Congress has passed H.R. 7010, a bill that dramatically alters several provisions of the Payroll Protection Program. Here are the highlights.
- Any loan proceeds NOT forgiven now have a FIVE year repayment period, up from two years originally.
- The “covered period” is now 24 weeks from the date of the PPP loan origination, rather than the original 8 week period. This is welcome news for most PPP borrowers. However, a borrower can elect to use the original 8 week period.
- The 25% cap for non-payroll costs is raised to 40%, which is significant for many borrowers. However, there is a potential trap here, so if this applies to you, please call us.
- Full Time Equivalents/Restore Salaries – As long as the FTEs or salary/hourly wages are restored to February 15 levels any time prior to the end of 2020, no reduction in forgiveness will be required. I do not know how this works when your covered period is up before the end of 2020, presumably details will be provided.

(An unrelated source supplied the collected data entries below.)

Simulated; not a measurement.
{"formula": "Rb3TbHo2O6", "space_group": "C2/m", "property": "electric field gradients and quadrupole couplings", "method": {"name": "r²SCAN", "program": "our DFT code", "known_error": "In our tests on 74 crystals, 83 quadrupole couplings of various elements lay typically 10% from the measured ones, and within 25% four times in five, though small ones can be far off."}, "notes": ["The gradients are for atoms at rest. Vzz is the tensor's principal value of largest size. A coupling is the size of eQVzz/h, for the isotope's tabulated quadrupole moment Q (Stone, IAEA, INDC(NDS)-0833, 2021). A site's number counts its element's sites in the structure's order.", "Any hyperfine field from the 4f moments of Tb and Ho is left out.", "The remaining notes are on the crystal's structure and ground state.", "Tb and Ho are calculated as trivalent, with their 4f electrons held in the core, so those moments and levels are left out. Their PAW files are pslibrary's, regenerated with an added f projector that was set by agreement with VASP.", "Tb's filled 4f level can really lie above the anions' bands, and narrow the gap greatly.", "The gap in r²SCAN is usually too narrow, unless a real 4f level lies inside it."], "values": {"sites": {"Rb1": {"Vzz_1e21_V_per_m2": -13.0, "asymmetry": 0.01, "Vzz_axis": "at 42° to its shortest bond (to O)", "isotope": "87Rb", "quadrupole_coupling_size_MHz": 41.8, "highest_NQR_line_MHz": 20.9}, "Rb2": {"Vzz_1e21_V_per_m2": -12.9, "asymmetry": 0.0, "Vzz_axis": "at 43° to its shortest bond (to O)", "isotope": "87Rb", "quadrupole_coupling_size_MHz": 41.8, "highest_NQR_line_MHz": 20.9}, "Tb": {"Vzz_1e21_V_per_m2": null}, "Ho": {"Vzz_1e21_V_per_m2": null}, "O1": {"Vzz_1e21_V_per_m2": 0.21, "asymmetry": 0.72, "isotope": "17O", "quadrupole_coupling_size_MHz": 0.132, "highest_NQR_line_MHz": 0.037}, "O2": {"Vzz_1e21_V_per_m2": 0.21, "asymmetry": 0.73, "isotope": "17O", "quadrupole_coupling_size_MHz": 0.13, "highest_NQR_line_MHz": 0.036}}}, "structure": {"cell": {"a": 6.012, "b": 10.413, "c": 6.807, "beta": 107.12}, "sites": [["Rb", "2a", 0, 0, 0], ["Rb", "4g", 0, 0.3332, 0], ["Tb", "2d", 0, 0.5, 0.5], ["Ho", "4h", 0, 0.1667, 0.5], ["O", "4i", 0.222, 0, 0.6755], ["O", "8j", 0.2267, 0.3318, 0.6755]], "relaxed_in": "r²SCAN", "starting_structure": "a calculated one from the Alexandria database"}, "ground_state": {"method": "r²SCAN", "program": "our DFT code", "energy_above_hull_meV_per_atom": 2, "magnetic_order_without_4f_moments": "none"}, "notes_on_the_results": {"notes": ["In 10²¹ V/m², Vzz comes out as +19.4 (asymmetry 0.00) at Tb and +18.4 (asymmetry 0.00) at Ho. That isn't given as a value, since the 4f electrons are frozen as a round shell, which leaves out their own gradient."]}, "run_times": {"this_property": ["Our DFT code, r²SCAN single point with electric field gradients (12 atoms, 180 k-points): 17 s on 4 vCPUs (Intel Xeon)."]}}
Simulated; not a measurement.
{"series": "Adsorption of Si(OEt)4 on β-Si₃N₄(0001)", "what_changes": "how the surface is ended", "about": "These values are gathered from the members' own records, and the series may have further members that aren't given here. A pair of members is compared in the methods that have both. The methods disagree on it if two put it in opposite orders, each by more than any stated margin, and it's otherwise too close to tell if one is within that margin. Signs are counted likewise. A percentage is null where the mean size is within the margin. Agreement between methods doesn't show that they're right.", "quantities": [{"quantity": "adsorption energy, in eV", "methods_and_checks": ["Plane-wave PAW DFT, with one adsorbate in a periodic slab's cell. A learned potential proposed the poses, r²SCAN+rVV10 relaxed the best, and the other functionals took its lowest structure, which they relaxed again on metals and left as it was elsewhere, so another form may be lower in them. Each value is for the lowest structure found in which the adsorbate stays whole, counted from the clean slab and the free adsorbate, and is negative for binding. A member that reacted in every start has no such value, and is missing. Reactions weren't searched for and no barrier was calculated, so a member with no remark on a lower product may be only metastable too. Members can also differ in their cell, as each one's coverage shows, and unlike surfaces in their slab's thickness and in how fully they're ended."], "members": [{"member": "β-Si₃N₄(0001) with 6.0 F and 6.0 NH per nm²", "note": "0.7 per nm²; hydrogen-bonded; its class is unchecked against measurements", "r²SCAN+rVV10": -0.85, "rev-vdW-DF2": -0.71, "RPBE-D3": -0.73, "HSE06-D3": -0.86, "ωB97M-V": -0.91}, {"member": "β-Si₃N₄(0001) with 6.0 NH₂ and 6.0 NH per nm²", "note": "0.7 per nm²; hydrogen-bonded; its class is unchecked against measurements", "r²SCAN+rVV10": -0.84, "rev-vdW-DF2": -0.73, "RPBE-D3": -0.86, "HSE06-D3": -0.89, "ωB97M-V": -0.9}, {"member": "β-Si₃N₄(0001) with 6.0 OH and 6.0 NH per nm²", "note": "0.7 per nm²; hydrogen-bonded; counted from a metastable form of the clean slab; its class is unchecked against measurements", "r²SCAN+rVV10": -1.17, "rev-vdW-DF2": -1.01, "RPBE-D3": -0.95, "HSE06-D3": -1.16, "ωB97M-V": -1.26}], "agreement": {"margin": 0.05, "all methods": {"on_each_member's_sign": {"agree": 3, "disagree": 0}, "on_each_pair's_order": {"agree": 2, "disagree": 0, "too_close_to_tell": 1}}, "rev-vdW-DF2 against r²SCAN+rVV10": {"on_each_member's_sign": {"agree": 3, "disagree": 0}, "on_each_pair's_order": {"agree": 2, "disagree": 0, "too_close_to_tell": 1}, "mean_difference": 0.137, "mean_absolute_difference_as_percent_of_the_mean_size": 14.3, "mean_absolute_difference_in_changes_between_members_as_percent_of_their_mean_size": 15.2}, "RPBE-D3 against r²SCAN+rVV10": {"on_each_member's_sign": {"agree": 3, "disagree": 0}, "on_each_pair's_order": {"agree": 2, "disagree": 0, "too_close_to_tell": 1}, "mean_difference": 0.107, "mean_absolute_difference_as_percent_of_the_mean_size": 12.6, "mean_absolute_difference_in_changes_between_members_as_percent_of_their_mean_size": 72.7}, "HSE06-D3 against r²SCAN+rVV10": {"on_each_member's_sign": {"agree": 3, "disagree": 0}, "on_each_pair's_order": {"agree": 2, "disagree": 0, "too_close_to_tell": 1}, "mean_difference": -0.0167, "mean_absolute_difference_as_percent_of_the_mean_size": 2.4, "mean_absolute_difference_in_changes_between_members_as_percent_of_their_mean_size": 18.2}, "ωB97M-V against r²SCAN+rVV10": {"on_each_member's_sign": {"agree": 3, "disagree": 0}, "on_each_pair's_order": {"agree": 2, "disagree": 0, "too_close_to_tell": 1}, "mean_difference": -0.07, "mean_absolute_difference_as_percent_of_the_mean_size": 7.3, "mean_absolute_difference_in_changes_between_members_as_percent_of_their_mean_size": 9.1}}}]}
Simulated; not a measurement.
{"formula": "CoAu6Zn12", "space_group": "R-3m", "property": "magnetic ground state among collinear orders", "method": {"name": "r²SCAN", "program": "dft", "known_error": "On metals of V to Ni other than oxides and halides in our tests, it told rightly whether a magnet has a net moment or is an antiferromagnet in 82 of 96, made strong magnets' net moments 14% too large on average, and gave moments to 13 of 22 that have no magnetic order. Its competing phases and elements may have used any of our builds. Put on one zero, their energies agreed within 0.13 meV per atom in nine of ten, but about one magnetic run in fifty ended in another state."}, "notes": ["The moments are spins alone, and a site's is that within a sphere whose radius is about 0.4 of its atom's shortest bond.", "The values with spin–orbit coupling rest on a further run, with no atom moved and the spins started along c. All the others leave it out.", "r²SCAN puts the magnetic metals Cr, Fe and Co too low in energy beside many of their compounds, so one that has been made can seem unstable, most of all where that element is among its competing phases.", "Plain r²SCAN's moments in the antiferromagnetic metals that we tested were about right where the measured ones are large, but 1 to 2 μB too high where those are about 2 μB or less. Plain r²SCAN also gives moments, small or large, to many metals that have no magnetic order."], "caution": "Some of these results are doubtful; see the notes after them.", "structure": {"cell": {"a": 10.012, "c": 10.365}, "sites": [["Co", "3a", 0, 0, 0], ["Au", "18h", 0.1576, 0.8424, 0.0572], ["Zn", "18h", 0.0902, 0.9098, 0.8162], ["Zn", "18h", 0.0983, 0.9017, 0.3913]], "relaxed_in": "r²SCAN", "starting_structure": "a calculated one from the Alexandria database"}, "values": {"magnetic_order": "antiferromagnetic", "kind_of_order_is_decided_in_this_method": true, "net_moment_μB_per_formula_unit": 0.0, "site_moments_μB": {"Co": [1.33, -1.33]}, "with_spin_orbit": {"sizes_of_spin_moments_μB": {"Co": 1.3}}, "without_it_on_the_same_k_points": {"sizes_of_spin_moments_μB": {"Co": 1.3}}, "list_of_orders": [{"order": "the ground state's order (spins opposed in all of the Co–Co pairs at 6.74 Å)", "energy_meV_per_magnetic_atom": -39}, {"order": "spins opposed in 1/3 of the Co–Co pairs at 6.74 Å", "energy_meV_per_magnetic_atom": -19.1}, {"order": "spins opposed in 2/3 of the Co–Co pairs at 6.74 Å", "energy_meV_per_magnetic_atom": -8.9}, {"order": "parallel spins", "energy_meV_per_magnetic_atom": 0}]}, "ground_state": {"method": "r²SCAN", "program": "dft", "energy_above_hull_meV_per_atom": 81}, "notes_on_the_results": {"notes": ["By their coarse meshes of k-points, the list's energies can be several meV off.", "Spins are opposed in all of the Co–Co pairs at 6.73 Å and in none at 9.01 Å. The spins form alternating (001) layers, 3.5 Å apart. With its spins parallel, the net moment is 1.11 μB per formula unit, which counts the spin outside the spheres too.", "This is the lowest state found from five collinear starts. The list's distances and energies, per Co, are from rougher runs with fewer k-points, on the structure relaxed from parallel spins. With the two compared states relaxed and with the full k-points, this state lies 44 meV per Co below parallel spins. The list leaves out the state without moments, which lies at +33."]}}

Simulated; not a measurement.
{"formula": "AcHI", "space_group": "R-3m", "property": "plasma frequency and Fermi velocity", "method": {"name": "r²SCAN+rVV10", "program": "The DFT code and BoltzTraP2 26.3.1", "known_error": "In our tests on 28 metals, its plasma frequencies missed the measured ones by 13% in the median and were mostly too high, most of all in the magnets Fe and FeSn, at 1.7 and 2.6 times the measured."}, "notes": ["BoltzTraP2 interpolated the bands from 362 irreducible k-points. The sums over the Fermi surface are at 300 K, without spin–orbit coupling. The plasma frequency is Drude's, unscreened. All electrons are taken to have one mean free path λ, which isn't calculated. Correlations that make electrons heavier are left out."], "caution": "Some of these results are doubtful; see the notes after them.", "structure": {"cell": {"a": 4.358, "c": 32.766}, "sites": [["Ac", "6c", 0, 0, 0.1196], ["H", "6c", 0, 0, 0.1967], ["I", "6c", 0, 0, 0.3849]], "relaxed_in": "r²SCAN+rVV10", "starting_structure": "a calculated one from the Alexandria database"}, "values": {"plasma_frequency_eV": 1.17, "rms_fermi_velocity_1e5_m_per_s": 3.21, "resistivity_times_mean_free_path_1e-16_ohm_m2": 151, "lowest_plasma_frequency_eV": 0.29, "highest_plasma_frequency_eV": 1.42, "resistivity_times_mean_free_path_along_best_axis_1e-16_ohm_m2": 107, "resistivity_times_mean_free_path_along_worst_axis_1e-16_ohm_m2": 838}, "ground_state": {"method": "r²SCAN+rVV10", "program": "dft", "energy_above_hull_meV_per_atom": 0, "magnetic_order": "none"}, "notes_on_the_results": {"notes": ["The plasma frequency is 1.42 eV in the ab plane and 0.29 along c, with a root mean square of 1.17. On their own k-mesh, these sums have 0.15 states per eV and atom at the Fermi level.", "The resistivity times λ is 107 × 10⁻¹⁶ Ω m² in the ab plane and 838 along c, with a harmonic mean of 151.", "In this method it has few carriers, whose number rests on a slight overlap of the bands, so these figures are only rough."]}, "run_times": {"this_property": ["r²SCAN+rVV10 single point with band energies (6 atoms, 338 k-points, bands at 60 k-points): 52 s on 4 vCPUs (Intel Xeon).", "r²SCAN+rVV10 single point with band energies, 4 runs (6 atoms, 338 k-points): from 18 s (bands at 362 k-points) to 24 s (bands at 130 k-points) on 16 vCPUs (Intel Xeon), summing to 86 s.", "BoltzTraP2, band interpolation and Boltzmann transport, 3 runs (6 atoms, 2 bands): from 2 s (60 irreducible k-points) to 3 s (362 irreducible k-points) on 4 vCPUs (Intel Xeon), summing to 8 s.", "Together these used 27 vCPU-minutes."]}}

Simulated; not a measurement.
{"formula": "Ba2SrCaRh", "space_group": "P4/mmm", "property": "magnetic ground state among collinear orders", "method": {"name": "r²SCAN", "program": "dft", "known_error": "On metals with no moment on V to Ni or in an f shell in our tests, it told rightly whether a magnet has a net moment or is an antiferromagnet in 4 of 7, gave moments to 7 of 18 that have no magnetic order, and made weak magnets' moments several times too large. Its competing phases and elements may have used any of our builds. Put on one zero, their energies agreed within 0.13 meV per atom in nine of ten, but about one magnetic run in fifty ended in another state."}, "notes": ["The moments are spins alone, and a site's is that within a sphere whose radius is about 0.4 of its atom's shortest bond.", "This is the lowest state found from two collinear starts."], "caution": "Some of these results are doubtful; see the notes after them.", "structure": {"cell": {"a": 6.121, "c": 5.841}, "sites": [["Ba", "2e", 0, 0.5, 0.5], ["Sr", "1a", 0, 0, 0], ["Ca", "1c", 0.5, 0.5, 0], ["Rh", "1d", 0.5, 0.5, 0.5]], "relaxed_in": "r²SCAN", "starting_structure": "a calculated one from the Alexandria database"}, "values": {"magnetic_order": "ferromagnetic", "kind_of_order_is_decided_in_this_method": false, "net_moment_μB_per_formula_unit": 0.7, "magnetisation_T": 0.037, "site_moments_μB": {"Sr": 0.11, "Rh": 0.05}, "spin_polarisation_at_fermi_level_percent": -24}, "ground_state": {"method": "r²SCAN", "program": "dft", "energy_above_hull_meV_per_atom": 83}, "notes_on_the_results": {"notes": ["The polarisation is averaged over about 0.1 eV, and is negative since it favours the minority spin.", "The magnetic order is undecided, since no order with opposed spins was tried. The values are for parallel spins. DFT often gives a metal weak moments that the real one lacks, so this one's may not be real."]}}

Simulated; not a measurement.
{"title": "A molecule breaks one of a surface atom's bonds (the etchant: F₂; the proton's relay: none; the surface: diamond(111), with one F on each top C atom; the site: 1; the bond: to *C (a back bond); the atom's end groups: F₃; the atom's bonds to the solid: 1; the earlier steps: 2 × F₂)", "sort": "a molecule breaks one of a surface atom's bonds", "series": [{"series": "A molecule breaks one of a surface atom's bonds (the proton's relay: none; the surface: diamond(111), with one F on each top C atom; the site: 1; the bond: to *C (a back bond); the atom's end groups: F₃; the atom's bonds to the solid: 1; the earlier steps: 2 × F₂)", "what_changes": "the etchant", "here": "F₂"}, {"series": "A molecule breaks one of a surface atom's bonds (the etchant: F₂; the proton's relay: none; the atom's end groups: F₃; the atom's bonds to the solid: 1; the earlier steps: 2 × F₂; the kind of bond: one to the solid)", "what_changes": "the surface and its site", "here": "diamond(111), with one F on each top C atom; site 1; (*C)CF₃; bond to *C (a back bond)"}, {"series": "A molecule breaks one of a surface atom's bonds (the etchant: F₂; the proton's relay: none; the surface: diamond(111), with one F on each top C atom; the site: 1; the atom's end groups at first: F; the kind of bond: one to the solid; the earlier steps' gas: F₂)", "what_changes": "the number of earlier steps on that atom", "here": "2, (*C)CF₃, bond to *C (a back bond)"}], "method": "The structures were to be converged with r²SCAN+rVV10 on a slab, in VASP 6.6.1, after any search for them with a learned potential.", "no_result": "The potential found no product of an earlier step that holds together.", "run_times": ["r²SCAN+rVV10 relaxation in VASP, with the learned potential PET-MAD choosing the steps (128 atoms): 2,823 s on 32 vCPUs (AMD EPYC).", "r²SCAN+rVV10 single point in VASP, after a rough start in RPBE (128 atoms): 578 s on 32 vCPUs (AMD EPYC).", "search for the lowest product with the learned potential PET-MAD and D3(BJ) (130 atoms): 347 s on 16 vCPUs (AMD EPYC)."]}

- A PPP borrower can now defer the employer portion of Social Security taxes even though you have received a PPP loan, NO RESTRICTIONS. This is an interest free loan and something to consider if you are experiencing uncertain cash flow between now and the end of this year. You simply do NOT pay the employer portion of Social Security Taxes due on payroll issued going forward through December 31, 2020. Half of the unpaid balance is due by the end of 2021, the balance due by the end of 2022. Please contact us if this provision interests you.
President Trump has not yet signed this bill, he is expected to do so any day now. The bill also leaves some unanswered questions, which hopefully the SBA will address soon.